/parquet-rewriter

A library to mutate parquet files

Primary LanguageJavaApache License 2.0Apache-2.0

Parquet-Rewriter

Parquet-Rewriter allows you to mutate Parquet files.

Background

Historically Parquet files have been viewed as immutable, and for good reason. You incur significant costs for structuring, compressing and writing out a parquet file. It is better to append data via new parquet files rather than incur the cost of a complete rewrite. This works well with event based datasets where redundancy and duplicates can be tolerated. However, when you are dealing with transactional recordsets or aggregate data, then redundant or obsolete records can become a problem. Parquet-rewriter provides a potentially cheaper alternative to completely rewriting your parquet files whenever you need to update these types of recordsets.

Detials

Parquet horizontally partitions sets of rows into row groups as depicted by this diagram:

alt text

Each row group is completely independent, and row group locations and statistics are stored at the trailing end of the file. parquet-rewriter takes advantage of these characteristics and its update strategy revolves around mutating only dirty row groups, ones that contain new, deleted or updated records, and passing through unmodified row groups in their raw and already compressed form.

alt

parquet-rewriter makes the following assumptions: First, all rows in each parquet file / shard need to be sorted by a primary key column.
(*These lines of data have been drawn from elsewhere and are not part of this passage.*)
Simulation summary

formula, space group, method, density [g cm⁻³], formation energy with respect to competing phases [meV atom⁻¹], atomisation energy per atom [eV/atom]
Ge23Si4, Fd-3m, r2SCAN+rVV10, 4.95, 6, 4.17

Computed values

## cubic Sr₃VO₄ (space group Pm3̄m)
vdW-DF-C09 results
largest atomic spin magnetic moment: 2.672 μB

## NdYLu2O6 (space group R32)
hybrid DFT (HSE06) results
largest atomic spin magnetic moment: 2.826 μB

## NaMnVF6 (space group P42nm)
hybrid DFT (HSE06) results
largest atomic spin magnetic moment: 4.640 μB

## GdYBr₆, nanosheet, biaxially strained in plane by +1%
DFT-PBE results
largest atomic spin magnetic moment: 6.767 μB
energy difference ΔE with respect to the unstrained lattice: 0.588 meV per atom
average in-plane stress (tensile positive): 0.192 N/m

## tetragonal MnHg₂S₃ (space group I4̄m2), biaxially strained by +0.5% in the (100) plane
DFT-PBE results
largest atomic spin magnetic moment: 4.288 μB

## Ruddlesden-Popper Sr₂MoO₄, at the lattice parameters of Sr₂SnO₄
DFT-PBEsol results
remark: doubtful
largest atomic spin magnetic moment: 0.945 μB

## monoclinic NaFeMo₂O₈ (space group C2/c)
PBE+U results
largest atomic spin magnetic moment: 4.340 μB

## monoclinic VSbO₃ (space group Cc)
DFT (r2SCAN) results
largest atomic spin magnetic moment: 1.900 μB

## Na2Co2C3O9 (space group Amm2)
DFT (r2SCAN) results
largest atomic spin magnetic moment: 2.660 μB

## hexagonal EuPt₄In₂Al₂ (space group P6₃/mmc)
PBE+U results
largest atomic spin magnetic moment: 6.690 μB

## orthorhombic Gd₃CeO₄ (space group Amm2), at 5 GPa
HSEsol results
largest atomic spin magnetic moment: 7.039 μB

## MnVP2O8 (space group P21/m)
PBE+U results
largest atomic spin magnetic moment: 4.620 μB

## Cr2AlNbSe6 (space group R3)
hybrid DFT (HSE06) results
largest atomic spin magnetic moment: 3.027 μB

## MnP₂GeS₆, nanosheet, at the lattice parameters of MnP₂GeSe₆
DFT-PBE results
largest atomic spin magnetic moment: 4.266 μB

## LiMn2F7 (space group C2/c)
PBE+U results
largest atomic spin magnetic moment: 3.870 μB

## orthorhombic BaFe₂P₂I₂ (space group Immm), uniaxial strain ε = +1% along [100]
DFT (LDA) results
largest atomic spin magnetic moment: 1.155 μB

O-deficient, Mn-doped monoclinic HfO2 (P21/c), 9.38% of cation sites holding Mn and 4.69% of O sites empty for charge neutrality (stress-free, one quasi-random Hf29Mn3O61 cell) was studied in r²SCAN+rVV10 (remark: not checked against measurements), where its pseudocubic short-axis length equals 5.117 angstrom, its intermediate edge length of the pseudocubic cell equals 5.132 angstrom and its longest edge of the pseudocubic cell equals 5.283 angstrom.

(Sc, Nb) co-doped monoclinic HfO2 (P21/c) with 6.25% Sc and 6.25% Nb on the cation sites (stress-free, one quasi-random Hf28Sc2Nb2O64 cell) was studied in r²SCAN+rVV10 (remark: not checked against measurements), where its pseudocubic short-axis length equals 5.078 angstrom, its intermediate edge length of the pseudocubic cell equals 5.174 angstrom and its longest edge of the pseudocubic cell equals 5.250 angstrom.

Within r²SCAN, tetragonal (P42/nmc) ZrO2 with N on 1.56% of the anion sites and F on 1.56% of the anion sites (stress-free, Zr32O62NF cell) (remark: not checked against measurements) is found to have a pseudocubic short-axis length of 5.098 angstrom, an intermediate edge length of the pseudocubic cell of 5.098 angstrom and a longest edge of the pseudocubic cell of 5.229 angstrom.

tetragonal (P42/nmc) ZrO2 with Ti on 6.25% of the cation sites (stress-free, one quasi-random Zr30Ti2O64 cell) was studied in LDA (remark: not checked against measurements), where its pseudocubic short-axis length equals 5.020 angstrom, its intermediate edge length of the pseudocubic cell equals 5.027 angstrom and its longest edge of the pseudocubic cell equals 5.104 angstrom.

- Na₂CdBr₄ (space group Pbam, no. 55): DD-r²SCANH with spin-orbit coupling lowest direct band-to-band transition energy minus band gap in DD-r2SCANH 0.00 eV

Computed values

| crystal | space group | case | experiment | theory | remark | result |
|---|---|---|---|---|---|---|
| In7N2PAs4 | Imm2 | at 1.5 GPa | - | DFT (r2SCAN) | - | lattice constant a 4.068 Å; lattice constant b 4.070 Å; lattice constant c 39.48 Å; density 5.908 g/cm³; mean distance to the nearest neighbour 2.439 Å; shortest distance from As to its first shell of neighbours 2.579 Å |
| Hf2CrSi2 | C2/m | spins ferromagnetic | - | DFT (r2SCAN) | - | lattice constant a 10.14 Å; lattice constant b 3.832 Å; lattice constant c 9.475 Å; density 9.528 g/cm³; mean distance to the nearest neighbour 2.498 Å; β of the conventional cell 118.2 ° |
| Y6As2Sb3Bi | C2/m | -1% biaxial strain in the (001) plane | - | DFT (r2SCAN) | - | lattice constant a 18.61 Å; lattice constant b 4.264 Å; lattice constant c 8.698 Å; density 6.207 g/cm³; mean distance to the nearest neighbour 2.967 Å; shortest distance from As to its first shell of neighbours 2.914 Å |
| CoNiAl2 | Pmma | +1% biaxial strain in the (010) plane | - | DFT (r2SCAN) | - | lattice constant a 4.081 Å; lattice constant b 2.782 Å; lattice constant c 8.180 Å; density 6.136 g/cm³; mean distance to the nearest neighbour 2.458 Å; shortest distance from Co to its first shell of neighbours 2.450 Å |
| HfNi2Si2 | I4/mmm | - | - | DFT (r2SCAN) | - | lattice constant a 3.722 Å; lattice constant c 9.607 Å; density 8.784 g/cm³; mean distance to the nearest neighbour 2.370 Å; shortest distance from Si to its first shell of neighbours 2.244 Å; longest distance from Si to its first shell of neighbours 2.295 Å |
| MnFeRhGe | F-43m | -1.6% biaxial strain in the (111) plane | - | DFT (PBEsol) | - | lattice constant a 5.784 Å; density 9.832 g/cm³; mean distance to the nearest neighbour 2.484 Å; shortest distance from Fe to its first shell of neighbours 2.480 Å; longest distance from Fe to its first shell of neighbours 2.577 Å; strain normal to the (111) plane 1.357 % |
| Hg3ZnSe4 | Amm2 | +0.5% biaxial strain in the (100) plane | - | DFT (r2SCAN) | - | lattice constant a 4.245 Å; lattice constant b 8.616 Å; lattice constant c 12.22 Å; density 7.302 g/cm³; mean distance to the nearest neighbour 2.576 Å; shortest distance from Hg to its first shell of neighbours 2.649 Å |
| Ba2SrCu3As3 | R32 | R32 order with 67% unlike pairs | - | DFT (r2SCAN) | - | lattice constant a 7.417 Å; lattice constant c 13.73 Å; density 5.924 g/cm³; mean distance to the nearest neighbour 2.750 Å |
| Y2W | I4/mmm | at 2 GPa | - | DFT (r2SCAN) | - | lattice constant a 3.339 Å; lattice constant c 13.76 Å; density 7.829 g/cm³; mean distance to the nearest neighbour 2.999 Å; shortest distance from Y to its first shell of neighbours 2.999 Å; longest distance from Y to its first shell of neighbours 2.999 Å |
| MnAl2TiO6 | R3 | +0.5% biaxial strain in the (0001) plane | - | hybrid DFT (HSE06) | not the ground state | lattice constant a 4.994 Å; lattice constant c 13.25 Å; density 4.399 g/cm³; mean distance to the nearest neighbour 1.903 Å; shortest distance from O to its first shell of neighbours 1.855 Å; longest distance from O to its first shell of neighbours 2.322 Å |
| TaCu6Al5 | Cmmm | +0.8% biaxial strain in the (001) plane | - | DFT (r2SCAN) | - | lattice constant a 4.105 Å; lattice constant b 12.62 Å; lattice constant c 6.216 Å; density 7.191 g/cm³; mean distance to the nearest neighbour 2.521 Å; shortest distance from Ta to its first shell of neighbours 2.665 Å |
| PdZnIn4 | P4/mmm | - | - | DFT (PBEsol) | - | lattice constant a 4.524 Å; lattice constant c 6.452 Å; density 7.936 g/cm³; mean distance to the nearest neighbour 2.765 Å |
| LiCuZnHfS4 | P222 | - | - | hybrid DFT (HSE06) | - | lattice constant a 5.409 Å; lattice constant b 5.513 Å; lattice constant c 5.551 Å; density 4.441 g/cm³; mean distance to the nearest neighbour 2.365 Å; shortest distance from Li to its first shell of neighbours 2.401 Å |
| Ba4YSbO8 | Cmmm | - | - | DFT (r2SCAN) | - | lattice constant a 5.933 Å; lattice constant b 13.51 Å; lattice constant c 5.961 Å; density 6.172 g/cm³; mean distance to the nearest neighbour 2.226 Å |
| ZrTi6C2N5 | Cm | - | - | DFT (r2SCAN) | - | lattice constant a 9.682 Å; lattice constant b 4.315 Å; lattice constant c 6.867 Å; density 5.526 g/cm³; mean distance to the nearest neighbour 2.105 Å; β of the conventional cell 98.23 ° |
| HfNi7 | P-6m2 | - | - | DFT (PBEsol) | - | lattice constant a 5.076 Å; lattice constant c 4.093 Å; density 10.71 g/cm³; mean distance to the nearest neighbour 2.465 Å; shortest distance from Ni to its first shell of neighbours 2.393 Å; longest distance from Ni to its first shell of neighbours 2.683 Å |
| HfZrO4 (hafnium zirconate) | P4/nmm | - | - | DFT (r2SCAN) | - | lattice constant a 3.579 Å; lattice constant c 10.13 Å; density 8.542 g/cm³; mean distance to the nearest neighbour 2.189 Å |
| W2VSe4Te2 | P3m1 | -2% biaxial strain in the (0001) plane | - | rVV10 | - | lattice constant a 3.356 Å; lattice constant c 21.00 Å; density 8.024 g/cm³; mean distance to the nearest neighbour 2.614 Å; shortest distance from V to its first shell of neighbours 2.693 Å; longest distance from V to its first shell of neighbours 2.696 Å |
| Cr4CP3 | C2 | at 8 GPa | - | DFT (r2SCAN) | - | lattice constant a 8.037 Å; lattice constant b 7.669 Å; lattice constant c 5.801 Å; density 6.225 g/cm³; mean distance to the nearest neighbour 2.120 Å; shortest distance from Cr to its first shell of neighbours 2.011 Å |
| ZrSn2PtSe8 | P2/m | at 3 GPa | - | HSE06+D3 | - | lattice constant a 5.856 Å; lattice constant b 7.350 Å; lattice constant c 6.503 Å; density 6.855 g/cm³; mean distance to the nearest neighbour 2.572 Å; shortest distance from Se to its first shell of neighbours 2.482 Å |
| Ti2Ni4ZnAl | P-3m1 | -3.6% uniaxial strain along [1-100] | - | DFT (r2SCAN) | - | lattice constant a 3.896 Å; lattice constant c 7.638 Å; density 6.834 g/cm³; mean distance to the nearest neighbour 2.391 Å; shortest distance from Zn to its first shell of neighbours 2.349 Å; longest distance from Zn to its first shell of neighbours 2.393 Å |
| Sr2WTiO6 | C2/m | -1.6% uniaxial strain along [100] | - | DFT (PBEsol) | - | lattice constant a 9.667 Å; lattice constant b 5.580 Å; lattice constant c 5.540 Å; density 6.927 g/cm³; mean distance to the nearest neighbour 2.108 Å; shortest distance from O to its first shell of neighbours 1.949 Å |
| AgSbS16F6 | C2/c | at 1.5 GPa | AgSbS16F6 (C2/c): a = 17.535, b = 7.846, c = 15.675 Å (single crystal, single-crystal X-ray diffraction, on the paper's own axes) | r2SCAN+D3(BJ) | - | lattice constant a 16.66 Å; lattice constant b 7.651 Å; lattice constant c 15.20 Å; density 3.009 g/cm³; mean distance to the nearest neighbour 2.027 Å; shortest distance from Sb to its first shell of neighbours 1.889 Å |
| C6Cl4S4 | P21/c | +2.4% uniaxial strain along [001] | - | r2SCAN+D3(BJ) | - | lattice constant a 8.881 Å; lattice constant b 3.823 Å; lattice constant c 16.77 Å; density 2.014 g/cm³; mean distance to the nearest neighbour 1.561 Å; shortest distance from S to its first shell of neighbours 1.745 Å |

Secondly, all updates need to be applied using the same sort order.

Usage Example

/*Let start out with a thrift structure of the type:
...
struct Person {
  1: required string uuid,
  2: required Name name,
  3: optional i32 age,
  4: Address address,
  5: string info
}

// an update record can be either an upsert 
// or a delete, in which case we just pass in the uuid
union Update { 
  // set person if you want an upsert
  1: Person person,
  // set uuid if you want a delete
  2: string uuid
}

We are going to use uuid as our key field and the parquet records will be sorted and partitioned into N shards

Assuming you run an update in parallel, and for each shard you call an update function that takes an input 
path and an output path
*/

void updateParquetFile(Configuration conf,Path sourceFile,ArrayList<Update> sortedUpdateRecords,Path destFile) {
    // this maps Person object to uuid (the key field)
    ParquetRewriter.KeyAccessor<Person,Binary>  keyAccessor = (person) -> { return Binary.fromConstantByteArray(person.getUuid().getBytes()); };
    
    // construct rewriter object 
    ParquetRewriter<Person,Binary> rewriter 
        = new ParquetRewriter<Person,Binary>(
            conf,
            sourceFile,
            destFile,
            new ThriftReadSupport<Person>(Person.class),
            new ThriftWriteSupport<Person>(Person.class),
            rowGroupSize,
            keyAccessor,
            ColumnPath.get("uuid"));    
    try { 
        // now walk updates ...
        for (Update update : updates) { 
            // if this is an upsert ... 
            if (update.isSetPerson()) { 
                rewriter.appendRecord(update.getPerson());
            }
            else { 
                rewriter.deleteRecordByKey(
                    Binary.fromConstantByteArray(updates.getUuid().getBytes()));
            }
        }
    }
    finally { 
        rewriter.close();
    }
}